One of the best things about the growth of the Substack newsletter format and one of the reasons I hope for its longterm success is the way certain writers that have previously leaned heavily on the book format now produce new content in between book releases. The shorter format gives a reader a chance to appreciate something important that they have to say that might not by itself be long enough for a book but is still good to grapple with.

Recently, for example, music and culture writer Ted Gioia put out an article on his The Honest Broker Substack about Columbia Records' purge of its old-school jazz roster in the early 1970's. For someone like me who is much more of a skimmer of jazz music than a deep-sea diver like Gioia, it's a great piece of history of the music to learn. But it probably would make a very thin -- or very padded-out -- book. This way, it need not be either. For the writers, of course, it turns out better because instead of a blog post that pays nothing they can produce content that people might subscribe to and pay them for. And no, I'm not considering a Substack model. I don't need confirmation of what this blog is worth in real monetary terms; my own feelings of inadequacy confirm it just fine, thanks.

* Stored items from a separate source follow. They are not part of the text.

When orthorhombic titanium orthosilicate (space group #30) is calculated with rigid-ion Morse (force field) (remark: doubtful: it relaxed to a cell whose proportions differ from the given one's by over 8%; without LO-TO splitting), the highest-frequency Γ mode without LO–TO splitting is 955 cm⁻¹. We ran MACE-MPA-0 (machine-learned potential) on monoclinic RbMg4LaAs4 (space group #10) (remark: without LO-TO splitting) and found that its highest-frequency Γ mode without LO–TO splitting is 261 cm⁻¹. We ran MACE-MPA-0 (machine-learned potential) on trigonal ordered AlP0.5Sb0.5 (space group #156) (remark: without LO-TO splitting) and found that its highest-frequency Γ mode without LO–TO splitting is 394 cm⁻¹. When tetragonal TiCrC2 (space group #123) (in the TiNbC2 lattice) is calculated with PET-OMat-S (machine-learned potential) (remark: without LO-TO splitting), the highest-frequency Γ mode without LO–TO splitting is 532 cm⁻¹. We ran MACE-MPA-0 (machine-learned potential) on B1 lithium hydride (remark: without LO-TO splitting) and found that its highest-frequency Γ mode without LO–TO splitting is 666 cm⁻¹. Measurements on LiH (Fm-3m) find a highest zone-centre phonon of 592.4 cm⁻¹. We ran PET-OMAD-S (machine-learned potential) on orthorhombic YNbSi2 (space group #26) (remark: without LO-TO splitting) and found that its highest-frequency Γ mode without LO–TO splitting is 397 cm⁻¹. When a free-standing 2D crystal of molybdenum(IV) selenide (+2.4% in-plane uniaxial strain perpendicular to the shortest lattice vector) is calculated with PET-OMat-S (machine-learned potential) (remark: without LO-TO splitting), the highest-frequency Γ mode without LO–TO splitting is 343 cm⁻¹. We ran non-SCC DFTB+LJ (tight binding) on a free-standing 2D crystal of moly disulfide (remark: without LO-TO splitting) and found that its highest-frequency Γ mode without LO–TO splitting is 727 cm⁻¹.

| Formula | Case | Functional | Remark | Result |
|---|---|---|---|---|
| amorphous InGaZnO4 cooled from the melt at 270 K/ps | O atom (bonded to 2 In, 1 Ga and 1 Zn; to 2 In and 1 Ga without the defect; 2.05 Å from the defect) at an O vacancy holding one H (charge -1; as H on metal; the missing O was bonded to 1 In, 1 Ga and 1 Zn; nearest metals Zn at 1.5 Å, Ga at 2.0 Å, In at 2.8 Å, In at 3.2 Å and Ga at 3.3 Å) | r2SCAN | such values missed their lab check; a learned potential made the glass; it may ionize in a larger cell; metals trap two of the electrons, and in HSE06 such forms are almost never as stable as charge +1 | ¹⁷O quadrupole coupling C_Q (eQV_zz/h) 3.12 MHz; EFG asymmetry parameter η 0.57 |
| amorphous In-Ga-Zn oxide (In:Ga:Zn = 1:3:6) | O atom (bonded to 1 In, 1 Ga and 1 Zn; 3.62 Å from the defect) at an O vacancy holding one H (charge +1; as H on metal; the missing O was bonded to 1 Ga and 2 Zn; nearest metals Ga at 1.8 Å, Zn at 1.9 Å, Zn at 2.3 Å, Zn at 2.6 Å and Ga at 3.3 Å) | HSE06 on r²SCAN geometries | such values missed their lab check; a learned potential made the glass | ¹⁷O quadrupole coupling C_Q (eQV_zz/h) 5.31 MHz |
| amorphous In-Ga-Zn oxide (In:Ga:Zn = 3:1:2) | O atom (bonded to 2 In and 1 Ga; 3.86 Å from the defect) at interstitial H (charge +1; as a hydroxyl; nearest metals Zn at 2.5 Å, In at 2.5 Å, Zn at 2.7 Å, In at 2.8 Å and Ga at 3.5 Å) | r2SCAN | such values missed their lab check; a learned potential made the glass; includes a lasting rearrangement of the glass | ¹⁷O quadrupole coupling C_Q (eQV_zz/h) 4.62 MHz; EFG asymmetry parameter η 0.87 |
| a-In–Ga–Zn–O with cation ratio In:Ga:Zn = 2:1:3 | O atom (bonded to 2 In, 1 Ga and 1 Zn; 2.84 Å from the defect) at an O vacancy holding two H (charge 0; as two H on metals; the missing O was bonded to 1 In and 2 Zn; nearest metals Zn at 2.2 Å, In at 2.2 Å, Zn at 2.4 Å, In at 2.9 Å and Zn at 3.2 Å) | HSE06 on r²SCAN geometries | such values missed their lab check; a learned potential made the glass | ¹⁷O quadrupole coupling C_Q (eQV_zz/h) -2.73 MHz |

DFT results

## CaHf2Ir3 in P4/mmm, (0 0 1) facet
RPBE results
adsorption energy of CO by RPBE: -1.042 eV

Computed values

trigonal zinc telluride (P3̄m1, #164), neutral antisite Te on the Zn sublattice (Te_Zn), supercell of 36 atoms, under zinc-rich conditions by r2SCAN+D4 → defect formation enthalpy ΔHf 3.52 eV
hexagonal BaPd₃Ga₂ (P6/mmm, #191), neutral vacancy on the Ba sublattice (V_Ba), 36-atom cell, chemical potentials of the pure elements by HSE (remark: doubtful: it includes the strain energy of another functional's geometry) → defect formation enthalpy ΔHf 1.94 eV
monoclinic Ga₃Al₄BN₈ (Cm, #8), neutral antisite Ga on the Al sublattice (Ga_Al) (site 2 of 3), 32-atom cell, chemical potentials of the pure elements by r²SCAN → defect formation enthalpy ΔHf 2.05 eV
tetragonal Ti₂TaFe (P4/mmm, #123), neutral interstitial C (Cᵢ), 32-atom cell, chemical potentials of the pure elements by r²SCAN → defect formation enthalpy ΔHf -1.83 eV
tetragonal Ti₃Mo₂Al (P4/mmm, #123), neutral antisite Al on the Mo sublattice (Al_Mo), 24-atom cell, chemical potentials of the pure elements by r2SCAN+rVV10 → defect formation enthalpy ΔHf -1.13 eV
tetragonal K₄H₃F (I4/mmm, #139), neutral vacancy on the H sublattice (V_H) (site 2 of 2), 32-atom cell, chemical potentials of the pure elements by SevenNet-l3i5+D3(BJ) (machine-learned potential) → defect formation enthalpy ΔHf 0.38 eV
orthorhombic CdHg₂SeTe₂ (Imm2, #44), neutral Te interstitial (Teᵢ), 30-atom cell, chemical potentials of the pure elements by GGA-PBEsol → defect formation enthalpy ΔHf 1.15 eV
Y3Zr3TaN8 (R-3m), neutral Y-on-Zr antisite, 30-atom cell, from the pure elements by optB88-vdW (remark: doubtful: it includes the strain energy of another functional's geometry) → defect formation enthalpy ΔHf 0.49 eV
hexagonal Sr₃Ca₃As₄P₂ (P6̄2m, #189), neutral antisite Ca on the Sr sublattice (Ca_Sr), 36-atom cell, chemical potentials of the pure elements by BLYP (remark: doubtful: it includes the strain energy of another functional's geometry) → defect formation enthalpy ΔHf -0.16 eV
monoclinic Mg₂CdO₃ (Cc, #9), neutral vacancy on the O sublattice (V_O) (site 1 of 3), 36-atom cell, chemical potentials of the pure elements by GGA-PBEsol → defect formation enthalpy ΔHf 3.64 eV
Ta2PtAl3 (R-3m), neutral N interstitial, 24-atom cell, from the pure elements by r²SCAN → defect formation enthalpy ΔHf 0.49 eV
rhombohedral Ta₂W₃ (R3̄m, #166), neutral vacancy on the W sublattice (V_W) (next to 6 Ta and 2 W), supercell of 35 atoms, under tantalum-rich conditions by r2SCAN+SOC → defect formation enthalpy ΔHf 3.30 eV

With r²SCAN+rVV10, we obtain for the reaction Ru(tmm)(CO)3 → Ru(tmm)(CO)2* + CO (Ru(tmm)(CO)3 = tricarbonyl(trimethylenemethane)ruthenium) at a full inhibitor layer of 1,2,4-triazole (bound by triazole + OH* → C2H2N3* + H2O; 3.4 per nm²), less one molecule per cell, on amorphous SiO<sub>2</sub> film surface with an areal OH density of 4.1/nm² (1.45 nm² supercell) (remark: one patch of a glass that a learned potential made; the slab has a lower form) a reacting Ru-O distance at the transition state of 2.85 Å and a reacting Ru-C distance at the transition state of 2.95 Å.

DFT results

cubic Cl1 Na1 O4 [F-43m] by PBE => average volume per atom 17.2 Å³ per atom; vs measured: volume 15.88 Å³/atom (diffraction)
LiLaS2 [R-3m] by DD-r2SCANH with spin-orbit coupling => computed band-gap energy 3.50 eV
cubic Hf2 Ir1 Ru1 [Fm-3m] by r2SCAN => average volume per atom 17.2 Å³ per atom
monoclinic Li2 O3 Tc1 [C2/m] by r2SCAN linear response => Weiss constant θ from linear-response J<sub>ij</sub> -1248 K
monoclinic Ag2 S3 Te1 [Cc] by PBE => average volume per atom 24.7 Å³ per atom; vs measured: volume 22.90 Å³/atom (diffraction)
cubic H8 Nb1 Sc3 [Pm-3m] by r2SCAN => magnetic moment 0.00 μB/atom
Ba4Ir5Cd [C2/m] by r2SCAN => magnetic moment 0.00 μB/atom
elpasolite Cs<sub>2</sub>NaTlF<sub>6</sub> [Fm-3m] by PBE => ΔH<sub>f</sub> -2.45 eV atom⁻¹
triclinic MgPuO<sub>2</sub>(OH)<sub>4</sub>·2H<sub>2</sub>O [P-1] by r2SCAN+rVV10 => computed E<sub>g</sub> (direct) 1.76 eV
tetragonal Hf1 N2 U1 [I4<sub>1</sub>/amd] by r2SCAN => computed band-gap energy 0.00 eV
cubic Mg1 Sc3 [Pm-3m] by PBE => magnetic moment 0.00 μB/atom
orthorhombic S6 Si2 Sn1 [Fdd2] by r2SCAN+rVV10 => average volume per atom 25.1 Å³ per atom
CdI2-type FeBr<sub>2</sub> by PBE => ΔH<sub>f</sub> -0.43 eV atom⁻¹; vs measured: formation enthalpy -249.8 kJ/mol (298 K)
monoclinic Be1 Cu1 In1 S3 [P2<sub>1</sub>] by r2SCAN => ΔH<sub>f</sub> -0.80 eV atom⁻¹
orthorhombic Ag1 Sc1 Sr1 Te3 [Cmcm] by r2SCAN+rVV10 => magnetic moment 0.00 μB/atom
tetragonal Ca3 Sn2 Sr1 [I-42d] by r2SCAN => magnetic moment 0.00 μB/atom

DFT results

formula & space group & system & theory & remark & result & experimental value \\
\hline
orthorhombic Y3AlO6(010) surface & Cmc21, orthorhombic & outermost layer 2 O, subsurface O & r²SCAN & - & offset of occupied surface levels above the VB edge 0.93 eV; onset of empty surface states below the bulk CB edge 0.65 eV; directionally averaged tensile surface stress -1.5 N/m & - \\
β-Mo2N(110) surface & - & outermost layer Mo2N, subsurface Mo2N & r²SCAN & - & directionally averaged tensile surface stress -0.4 N/m & - \\
orthorhombic K2CuNbS4(010) surface & Fddd, orthorhombic & outermost layer 2 S, subsurface K2CuNb, from the bulk band edges & HSE06 & - & E_vac − E_CBM 3.06 eV & - \\
orthorhombic ScNbO4 & Pnc2, orthorhombic & Cl on the O site (Cl(O)), site 4c at 0.19 0.21 0.29 & r2SCAN with HSE06 band edges & further charges may be stable & number of singly occupied orbitals in the +1 charge state 0.00; number of singly occupied orbitals in the 0 charge state 1 & - \\
hexagonal RbCd(CO3)F(0001) surface & P-6m2, hexagonal & outermost layer half a layer of RbF, subsurface CdCO3 & r²SCAN & - & offset of occupied surface levels above the VB edge 0.27 eV; directionally averaged tensile surface stress 0.3 N/m & - \\
rhombohedral Ba3(AsO4)2 & R-3m, rhombohedral & - & r²SCAN & - & enthalpy of formation -2.52 eV per atom & formation enthalpy = -3421.7 kJ/mol (298.15 K) \\
2H-WS2 & P63/mmc, hexagonal & interstitial Fe (Fe(i)) & r2SCAN+rVV10 with HSE06 band edges & - & 0–0 transition energy for hole capture starting from charge state 0 0.87 eV; lattice reorganization energy λ (h⁺ capture, initial q = 0) 0.17 eV; average vibrational quantum for hole capture by a center of charge 0 40 meV; Huang–Rhys factor (lower bound) for hole capture in the 0 charge state 4.3; crossing-point barrier for nonradiative multiphonon hole capture by the center in charge state 0 0.71 eV; photoluminescence peak energy for radiative recombination of a valence-band hole with the defect in charge state 0 0.70 eV & - \\
orthorhombic MgSiO3 & Pbca, orthorhombic & interstitial H (H(i)) & r2SCAN with HSE06 band edges & - & charge-state transition level (+1/−1) referenced to the VBM 4.54 eV; charge-state transition level (+1/−1) under the CBM 2.22 eV & - \\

Q: What does r²SCAN give for Cs₄AsP₅ in #8 (remark: doubtful: the cell and its end members may not have kept one structure)?
A: The alloy formation enthalpy from the Fmmm parent compounds Cs₂As₃ and Cs₂P₃ is 10.07 meV per atom.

Simulation summary

Q: What does GGA-PBEsol give for LiCaAs (No. 187) (remark: doubtful: the gap is so narrow that the bands may be inverted)?
A: The CBM effective mass is 0.59 m_0.

Task: estimate the MS2 result for Al4C2SSe (No. 82).
Answer: CBM effective mass 0.32 m_0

I haven't yet subscribed to any of these newsletters, although I'm considering a few. My gut tells me that the company is probably trying to work out a system whereby you could bundle some of your preferred writers at a slight discount and I'm waiting to see. I'm also waiting to see newspaper publishers see that happen and kick themselves for not coming up with that model of online content before they collapsed. But as Gioia's article makes clear, sometimes large media corporations are not nimble thinkers and they have a gift for making the wrong changes.